SALT LAKE CITY, UT – SEPTEMBER 10: Jamaal Williams #21 of the Brigham Young Cougars is tackled by Reginald Porter #29, Chase Hansen #22 and Pita Taumoepenu #50 of the Utah Utes during the first half of an college football game, at Rice Eccles Stadium on September 10, 2016 in Salt Lake City, Utah. (Photo by George Frey/Getty Images)

Pac-12 Football: Five Lessons Learned in Week Two

Two weeks in, the broad generalization is that it could be a down year for a conference normally in the discussion for best in the country. There are still teams we know very little about, specifically Oregon and Washington, but some of the early results by much of the conference doesn’t trend to anything nice. At any rate, on with Week Two’s lessons.

1. Maybe it’s better to air your dirty football laundry early?

There are two lines of thinking with early season tilts … schedule some patsies to boot around and gain self-confidence, or play the best, possibly get steamrolled, and find the flies in the ointment earlier rather than later. Well, after a tumultuous week of practice following game where USC put up as much fight as grass does to a mower against Alabama, the Trojans smoked Utah State (I know, different level of competition) and in theory, are already fully knowledgeable of their issues. Granted, there was nowhere to go but up, but “up” still happened. Stay tuned.

2. Lowering Arizona expectations is probably a good idea

Losing to BYU and looking sickly on offense in doing so is one thing. BYU is a house of horrors to teams at times. Being down 21-3 to Grambling and needing a scorched earth halftime talk from Rich Rodriguez … not that he does non-scorched earth ones? That’s a different kettle of fish. Brandon Dawkins looks possibly a little more dual threat than Anu Solomon at quarterback, but you can’t really be inspired too much thinking the Cats needed 28 straight to put Grambling away by 10. Hard to tell what’s going on here, other than just bad football.

3. Arizona State and Texas Tech, if they played in basketball, likely wouldn’t score as many as 68-55

ASU won the defenseless bowl, brought to you by mosquito repellent that doesn’t have Deet. You probably shouldn’t need 68 points to only win by 13, but I suppose the ends justify the means. It’s a nice win for the Devils, though, any way it comes, because Texas Tech is mostly a middle of the road Big 12 team that apparently only recruits one side of the ball. On an otherwise non-noteworthy college football day, Kalen Ballage’s NCAA record-tying 8 touchdowns is a nice stat. No word on whether the NCAA will mark it with an * and place “happened against Texas Tech” in the footnotes.

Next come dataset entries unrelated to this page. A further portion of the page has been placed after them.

crystal	symmetry	functional	result
Ba2Np3Se8	C2/m, #12	r2SCAN+rVV10	hole mass (along b) 8.1 m_e; hole mass (at 16° from the normal to the bc plane) 12 m_e; hole mass (at 16° from c) 34 m_e
KAmHfZrO6	Cm, #8	r²SCAN	hole mass (at 6° from the normal to the ab plane) 7.5 m_e; hole mass (along b) 8.6 m_e; hole mass (at 6° from a) 32 m_e
C11H22N2S4	P2_1, #4	r2SCAN+rVV10	hole mass (along c) 8.1 m_e; hole mass (along b) 24 m_e
MnSnTeO6	P-31c, #163	r2SCAN+U	hole mass (in the ab plane) 14 m_e; hole mass (along c) 24 m_e
NdTiO3	Pnma, #62	r2SCAN+U	hole mass (along b) 5.3 m_e; hole mass (along c) 8.2 m_e; hole mass (along a) 12 m_e
AgB2S4O16	P-1	r²SCAN	hole mass (at 12° from [01−1]) 5.0 m_e; hole mass (at 17° from a) 18 m_e; hole mass (at 10° from [1−1−1]) 35 m_e
Cs2SiOS2	P-1	r2SCAN+rVV10	hole mass (at 23° from the normal to the bc plane) 5.5 m_e; hole mass (at 10° from [011]) 9.2 m_e; hole mass (at 22° from [11−1]) 30 m_e
PaP2S6	P4_2/m, #84	r2SCAN+rVV10	hole mass (in the ab plane) 6.0 m_e; hole mass (along c) 6.4 m_e
PbHoCuSe3	Pnma, #62	r²SCAN	hole mass (along b) 0.48 m_e; hole mass (along a) 1.6 m_e; hole mass (along c) 2.2 m_e
Cs2Pb2Cl5F	Amm2	r2SCAN+rVV10	hole mass (along a) 0.23 m_e; hole mass (along c) 0.31 m_e; hole mass (along b) 0.66 m_e
Ba2BeSb2	Ibam, #72	r2SCAN+rVV10	hole mass (along a) 0.33 m_e; hole mass (along c) 0.60 m_e; hole mass (along b) 1.1 m_e
MnSbO4	Pnc2, #30	r2SCAN+U	hole mass (along b) 4.8 m_e; hole mass (along c) 5.4 m_e; hole mass (along a) 12 m_e
Li8Sb2S	Immm, #71	r²SCAN	hole mass (along a) 0.21 m_e; hole mass (along b) 0.94 m_e; hole mass (along c) 26 m_e
Rb3GeSe3	C2/m	r2SCAN+rVV10	hole mass (at 2° from the normal to the ab plane) 0.86 m_e; hole mass (along b) 1.4 m_e; hole mass (at 2° from a) 4.2 m_e
Li2NdGdF8	I-4, #82	r²SCAN	hole mass (in the ab plane) 27 m_e; hole mass (along c) 22 m_e
K3(O2)2Cl	Immm	r²SCAN	hole mass (along b) 3.3 m_e; hole mass (along a) 16 m_e; hole mass (along c) 21 m_e
C12H12Cl4N2Pd	P-1, #2	r2SCAN+rVV10	hole mass (at 11° from [10−1]) 1.7 m_e; hole mass (at 3° from b) 9.8 m_e; hole mass (at 19° from [1−11]) 18 m_e
Li2BaGeTeS3	Cm, #8	r2SCAN+rVV10	hole mass (at 19° from the normal to the bc plane) 0.58 m_e; hole mass (along b) 1.1 m_e; hole mass (at 19° from c) 2.3 m_e
C12H22Cl2MgN10O6	P-1, #2	r2SCAN+rVV10	hole mass (at 2° from a) 1.5 m_e; hole mass (at 2° from the normal to the ac plane) 25 m_e
MgInAlSe4	I-4, #82	r2SCAN+rVV10	hole mass (in the ab plane) 2.3 m_e; hole mass (along c) 2.5 m_e
Li2GaVO4	P-1, #2	r2SCAN+U	hole mass (at 2° from [011]) 4.8 m_e; hole mass (at 16° from [11−1]) 40 m_e
C9H11MnN9O2	C2/c, #15	r2SCAN+rVV10	hole mass (along c) 8.4 m_e
Bi2CdHfO6	R3, #146	r²SCAN	hole mass (in the ab plane) 2.0 m_e; hole mass (along c) 15 m_e
CsNaTe	P4/nmm, #129	r2SCAN+rVV10	hole mass (in the ab plane) 1.1 m_e; hole mass (along c) 3.9 m_e
TlV3O6(SeO3)2	P63	r2SCAN+rVV10	hole mass (in the ab plane) 2.6 m_e
BaSc2Ge3O10	P21/m	r²SCAN	hole mass (at 3° from a) 5.2 m_e; hole mass (along b) 7.2 m_e; hole mass (at 3° from the normal to the ab plane) 14 m_e
Fe2SnCl6	C2/m, #12	r2SCAN+U	hole mass (at 16° from [10−1]) 1.1 m_e; hole mass (at 13° from [101]) 1.8 m_e; hole mass (along b) 4.6 m_e
C3H2N2O3	P2_1/c, #14	r2SCAN+rVV10	hole mass (at 5° from the normal to the ab plane) 1.1 m_e; hole mass (at 5° from a) 4.2 m_e; hole mass (along b) 37 m_e
CsTbZnTeSe2	Cmcm, #63	r2SCAN+rVV10	hole mass (along a) 0.20 m_e; hole mass (along c) 0.98 m_e; hole mass (along b) 4.2 m_e
K2MgI2Br2	C2/m, #12	r2SCAN+rVV10	hole mass (at 2° from c) 0.56 m_e; hole mass (along b) 8.4 m_e; hole mass (at 2° from the normal to the bc plane) 16 m_e
Sr2PdO3	Immm, #71	r²SCAN	hole mass (along b) 0.65 m_e; hole mass (along a) 6.2 m_e
CrPuO4(OH)2	P-1, #2	r²SCAN	hole mass (at 8° from [1−11]) 0.82 m_e; hole mass (at 11° from [1−1−1]) 1.9 m_e; hole mass (at 10° from [11−1]) 2.0 m_e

Calculated properties

Compound & Space group & Method & Result \\
\hline
monoclinic Sc$_{6}$AuSe$_{3}$S$_{2}$ & C2/m & r²SCAN & C$_{abs}$/V of a small sphere in water (400–700 nm) 37 μm²/μm³; C$_{abs}$/V of a small sphere in water (700–1350 nm) 6.5 μm²/μm³ \\
monoclinic PuCrNaO$_{6}$ & P2$_{1}$/c & r²SCAN & calculated E$_{g}$ (direct) 1.14 eV; calculated energy gap including spin-orbit interaction 0.86 eV \\
orthorhombic In$_{3}$Co$_{2}$La$_{8}$ & Pmn2$_{1}$ & r²SCAN & volume 29.4 Å3/atom \\
orthorhombic Ag$_{2}$Co$_{2}$La$_{7}$ & Imm2 & r²SCAN & average net Bader charge per La atom 0.83 e; average net Bader charge per Co atom -1.65 e; average net Bader charge per Ag atom -1.25 e \\
rhombohedral MoTeSe & R3m & r²SCAN+rVV10 & elastic stiffness constant C$_{11}$ 155 GPa; elastic stiffness constant C$_{12}$ 37.7 GPa; elastic stiffness constant C$_{13}$ 14.4 GPa; elastic stiffness constant C$_{33}$ 43.8 GPa; elastic stiffness constant C$_{44}$ 16.8 GPa; elastic stiffness constant C$_{14}$ 3.8 GPa \\
tetragonal AgPd$_{5}$S & P4/mmm & r²SCAN & formation enthalpy -0.15 eV/atom \\
orthorhombic HfScGe$_{2}$ & Amm2 & r²SCAN & imaginary dielectric function ε$_{2}$ (interband only) at 0.5 eV 29; imaginary dielectric function ε$_{2}$ (interband only) at 0.75 eV 25; imaginary dielectric function ε$_{2}$ (interband only) at 1 eV 22; imaginary dielectric function ε$_{2}$ (interband only) at 1.25 eV 24; imaginary dielectric function ε$_{2}$ (interband only) at 1.5 eV 23; imaginary dielectric function ε$_{2}$ (interband only) at 2 eV 19 \\
orthorhombic Os$_{2}$GdCP & Cmcm & r²SCAN & density of states at the Fermi energy 0.32 per eV per atom \\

AM05 gives a neutral Si vacancy (site 2 of 3) in TaSiC2 [P3m1] (36-atom cell, from the pure elements) (remark: doubtful: it includes the strain energy of another functional's geometry) a ΔEf of 6.23 eV.

DFT-PBEsol predicts that neutral interstitial H (H_i) in WC-type tantalum mononitride (36-atom host supercell, Ta-rich regime) has a ΔEf of 1.01 eV.

DFT-PBE gives a neutral vacant P site (Va_P) in InB2P2As [I-4m2] (30-atom supercell, referenced to the pure elements) (remark: doubtful: it includes the strain energy of another functional's geometry) a ΔEf of 0.87 eV.

DFT-r2SCAN predicts that a neutral Mg-on-Mn antisite defect (Mg_Mn) in MgMnO3 [R-3] (40-atom supercell, referenced to the pure elements) has a ΔEf of 2.63 eV.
When Tl2Ba2GeSe5 in I4/mcm is calculated with r2SCAN meta-GGA, the heat of formation is -1.19 eV atom⁻¹. We ran r2SCAN meta-GGA on Ba5CAs2 in Pnma and found that its volume is 33.3 Å3/atom. When Li2NiSc2O5 in R3m is calculated with r2SCAN meta-GGA, the bulk modulus K is 122 GPa. We ran r2SCAN meta-GGA on ZnAl2SiO6 in P21/c and found that its volume is 10.1 Å3/atom. When Sr3MgGeP4 in Pc is calculated with r2SCAN meta-GGA, the net magnetic moment μ is 0.00 μ_B/atom. When NiAuSn2Bi4 in P21/m is calculated with r2SCAN+rVV10, the volume is 26.6 Å3/atom. When Sc4BN5 in Cmc2_1 is calculated with r2SCAN meta-GGA, the net magnetic moment μ is 0.00 μ_B/atom. When FeCoRu2As8 in P2/m (double counting: fixed, bands: pbesol, kelvin: 600) is calculated with PBEsol+DMFT at 600 K with a fixed double counting, the smaller of the magnetic-ion shares of the valence and conduction band edge states in DMFT, taken as 0 when no gap exists or a wide band sets it is 0.00 %. We ran r2SCAN meta-GGA on Ba2SnMo2N4 in P-1 and found that its ρ_calc is 5.61 g/cm3, its energy above the lowest-energy combination of other phases is 113 meV per atom, its cohesive energy is 4.91 eV atom⁻¹ and its N(EF) is 0.27 per eV per atom. When PdGeS3 in Pmma is calculated with rev-vdW-DF2, the volume is 21.4 Å3/atom. When TmMnC in P42/mmc is calculated with r2SCAN meta-GGA (remark: 4f moments left out), the net magnetic moment μ is 0.00 μ_B/atom. We ran r2SCAN meta-GGA on KBa2Mn2As3 in Cmcm and found that its energy lowering from the most stable collinear to a spiral spin structure is 0.0 meV per magnetic atom, its spin rotation per unit length along the spiral propagation direction is 0 ° per nm and its angle away from parallel or antiparallel alignment for the spiral's nearest rotating spins is 0.00 deg.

compound & space group & case & theory & remark & result \\
\hline
ScSe3 & Cmcm & +2.4% uniaxial strain along [010] & SOGGA & - & density of states within about 0.2 eV of the Fermi level 0.189 states/eV per atom \\
AgCuTa & P4/nmm & - & vdW-DF3-opt2 & - & density of states within about 0.2 eV of the Fermi level 0.410 states/eV per atom \\
CuNiSn & Imma & at 4.5 gigapascals & HISS & - & density of states within about 0.2 eV of the Fermi level 0.282 states/eV per atom \\
CoSn$_4$ & P4/nbm & - & MS-PBEl & doubtful & density of states within about 0.2 eV of the Fermi level 0.349 states/eV per atom \\
As$_5$BGa$_3$In & R3m & at 2 gigapascals & SCAN & - & density of states within about 0.2 eV of the Fermi level 0.026 states/eV per atom \\
Pt4Pd4Ga & I4/mmm & on the lattice of Pt4Ni4Ga & AM05 & - & density of states within about 0.2 eV of the Fermi level 0.845 states/eV per atom \\
CSi$_4$ & I4$_1$/amd & - & DFT-r2SCAN & - & density of states within about 0.2 eV of the Fermi level 0.083 states/eV per atom \\
Zr3Pd5 & P4/mmm & - & DFT-PBEsol & - & density of states within about 0.2 eV of the Fermi level 0.543 states/eV per atom \\
Ba4AsSe3 & Pm-3m & - & rMS-RPBEl & - & density of states within about 0.2 eV of the Fermi level 0.599 states/eV per atom \\
SnSi4CGe4 & I-4m2 & - & AM05 & - & density of states within about 0.2 eV of the Fermi level 0.161 states/eV per atom \\
Ti2PtSe6 & C2/m & at 1.5 GPa & rVV10 & - & density of states within about 0.2 eV of the Fermi level 0.221 states/eV per atom \\
CdSe$_2$ & Fm$\bar{3}$m & - & WC & - & density of states within about 0.2 eV of the Fermi level 0.734 states/eV per atom; mean Fermi velocity 7.217 10⁵ m/s \\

Calculated properties

| formula | space group | case | expt. | method | cell volume per atom [A^3/atom] |
|---|---|---|---|---|---|
| Nb2Fe | Cmmm, no. 65 | - | - | r²SCAN | 15.8 |
| Ca5Fe6O14 | Cmc21 | - | - | r²SCAN | 13.8 |
| LiAg2F6 | Pc, no. 7 | - | - | HSEsol | 12.7 |
| V7O12 | R3c, no. 161 | - | - | r²SCAN+U | 10.5 |
| Lu2Cu2O5 | Pna2_1, no. 33 | - | volume = 12.50 Å³/atom (diffraction) | r²SCAN+U | 12.5 |
| IrN2O7 | P2_1, no. 4 | - | - | r²SCAN+rVV10 | 11.1 |
| NiGe3 | P-1 | - | - | r²SCAN | 18.0 |
| VGaSi2 | P4/nmm, no. 129 | - | - | r²SCAN | 15.2 |
| YBiIrO5 | P-4m2 | - | - | r²SCAN+rVV10 | 13.1 |
| CoVWN4 | Pmma, no. 51 | - | - | r²SCAN | 9.7 |
| Ru2VO7 | P2_1/c, no. 14 | - | - | r²SCAN+rVV10 | 10.8 |
| Mg2TaO4 | P1, no. 1 | - | - | r²SCAN | 11.3 |
| tricobalt boride | I-4, no. 82 | - | Co3B (Pnma): volume = 9.54 Å³/atom (diffraction) | r²SCAN | 9.2 |
| Ca2Cu5N3 | P2_1/m, no. 11 | - | - | r²SCAN | 13.1 |
| Cs2K2LiInSn3 | Cc, no. 9 | - | - | r²SCAN | 41.0 |
| Cr2VO5 | C2/c, no. 15 | - | - | r²SCAN+U | 9.8 |
| Hf2GeO6 | P-1 | - | - | r²SCAN | 10.7 |
| CaPtTe | F-43m, no. 216 | - | - | r²SCAN+rVV10 | 24.0 |
| Zn3O2Te | P1, no. 1 | no spin | - | r²SCAN+rVV10 | 17.1 |
| CuNi2PtO5 | P2_1/m, no. 11 | - | - | r²SCAN+U | 10.6 |
| Sc4As2S3 | C2, no. 5 | - | - | r²SCAN+rVV10 | 20.9 |
| Si2Sb2Te | P-6m2, no. 187 | - | - | r²SCAN+rVV10 | 26.4 |
| AgHf2Se4 | P6_3/mmc, no. 194 | - | - | r²SCAN+rVV10 | 22.9 |
| DyYbHf | Pmmn, no. 59 | - | - | r²SCAN | 28.6 |
| MnCo2As2 | P2_1/m, no. 11 | - | - | r²SCAN+rVV10 | 13.6 |
| ZnFe4SiO8 | Imm2 | - | - | r²SCAN+U | 10.4 |
| Y2Fe2Al | Immm, no. 71 | - | - | r²SCAN | 20.0 |
| InSnTe | R-3m, no. 166 | - | - | r²SCAN+rVV10 | 35.8 |
| IrTaO5 | P2_1/c, no. 14 | - | - | r²SCAN+rVV10 | 11.2 |
| La2MgNiO5 | I4/mmm | - | - | r²SCAN+U | 12.9 |
| SnWO5 | P2_1/c, no. 14 | - | - | r²SCAN+rVV10 | 11.8 |
| ZnScNb2N5 | P2/m | - | - | r²SCAN | 12.7 |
Computed values

With PBEsol, we obtain for Al substituting for Ni in YNi3Cu2 (P6/mmm) (1 in 18) a cell length a of 4.901 Å, a c lattice constant of 3.920 Å, a ⟨dNN⟩ (dopant site, 8-fold coordination) of 2.437 Å and a relative change in mean atomic volume of 0.904 %.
Y4C3 [I-43d]
functional: r2SCAN
stiffness coefficient c11: 114 GPa
stiffness coefficient c12: 65.6 GPa
stiffness coefficient c44: 30.9 GPa

ZnMn2SnO6 [R3]
functional: r²SCAN+U and HSE06
stiffness coefficient c11: 309 GPa
stiffness coefficient c12: 150 GPa
stiffness coefficient c13: 109 GPa
stiffness coefficient c33: 234 GPa
stiffness coefficient c44: 49.1 GPa
stiffness coefficient c14: 13.5 GPa

CdBeSe2 [I-42d]
functional: r2SCAN
stiffness coefficient c11: 97.0 GPa
stiffness coefficient c12: 52.0 GPa
stiffness coefficient c13: 50.8 GPa
stiffness coefficient c33: 78.9 GPa
stiffness coefficient c44: 39.5 GPa
stiffness coefficient c66: 39.3 GPa

BiVO4 [C2]
functional: r2SCAN
stiffness coefficient c11: 49.7 GPa
stiffness coefficient c12: 8.2 GPa
stiffness coefficient c13: 22.0 GPa
stiffness coefficient c22: 34.3 GPa
stiffness coefficient c23: 3.9 GPa
stiffness coefficient c33: 66.8 GPa

Li8CoO6 [P63cm]
functional: r²SCAN+U and HSE06
stiffness coefficient c11: 146 GPa
stiffness coefficient c12: 51.0 GPa
stiffness coefficient c13: 45.4 GPa
stiffness coefficient c33: 144 GPa
stiffness coefficient c44: 57.2 GPa

InNb3O9 [P21]
functional: r2SCAN
stiffness coefficient c11: 213 GPa
stiffness coefficient c12: 47.3 GPa
stiffness coefficient c13: 57.8 GPa
stiffness coefficient c22: 197 GPa
stiffness coefficient c23: 21.1 GPa
stiffness coefficient c33: 174 GPa

ScInCrF6 [C2]
functional: r²SCAN+U and HSE06
stiffness coefficient c46: -2.9 GPa

Cr2VS4 [Cm]
functional: r²SCAN and HSE06
stiffness coefficient c44: 67.9 GPa
stiffness coefficient c55: 56.9 GPa
stiffness coefficient c66: 56.6 GPa
stiffness coefficient c15: -10.8 GPa
stiffness coefficient c25: 9.2 GPa
stiffness coefficient c35: 20.2 GPa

crystal	space group	system	method	remark	electron work function [eV]
Au5Cu(10-10) slab	P-62m	17.0 Å film	r2SCAN+SOC	-	5.01
PdAuAgIn(100) slab	I-4m2	8.3 Å film	DFT-r2SCAN	-	4.42
GdRuSi	P4/nmm	(100) surface, 8.3 Å film	DFT-r2SCAN	-	3.62
Ir3Ge(101) slab	I4/mcm	4.4 Å film	r2SCAN+SOC	-	4.98
CaLaPd4Ga2	P-6m2	(11-20) surface, 4.4 Å film	DFT-HSE06	-	3.33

4. Oregon’s halftime adjustments on defense bear worth watching going forward

If there’s a team we really don’t know much about in the Pac-12, it’s Oregon. But a mildly troubling trend has occurred in their two wins over FCS overmatched foe UC Davis and ACC overmatched foe Virginia … the Ducks seem to come out a little limp on defense in the second half. In racing out to moderately large leads, the Ducks have come out in the third giving up 28 points in two games. Now, some of it could be, “we got this, so let’s keep doing what we’re doing” while the other team is, “well, we’re getting stomped and this is why, so let’s mix it up a bit.” But it bears worth watching as Oregon starts playing teams with a snowball’s chance at beating them.

5. Utah’s defense is going to be put in some uncomfortable positions, because the offense is on the struggle bus until otherwise noted

The starting running back is having issues holding onto the ball (Joe Williams) and the Utes never really got anything going against Southern Utah in game 1, and somehow survived SIX turnovers in game 2 against BYU. It’s not often you’re winning with that type of hatred for keeping the football, but BYU was only able to get into the Utah red zone twice and couldn’t do a darn thing with the gifts. So last we said we’d learn a lot about Utah. We did. Elite defense. Which will have to bail out a crusty offense.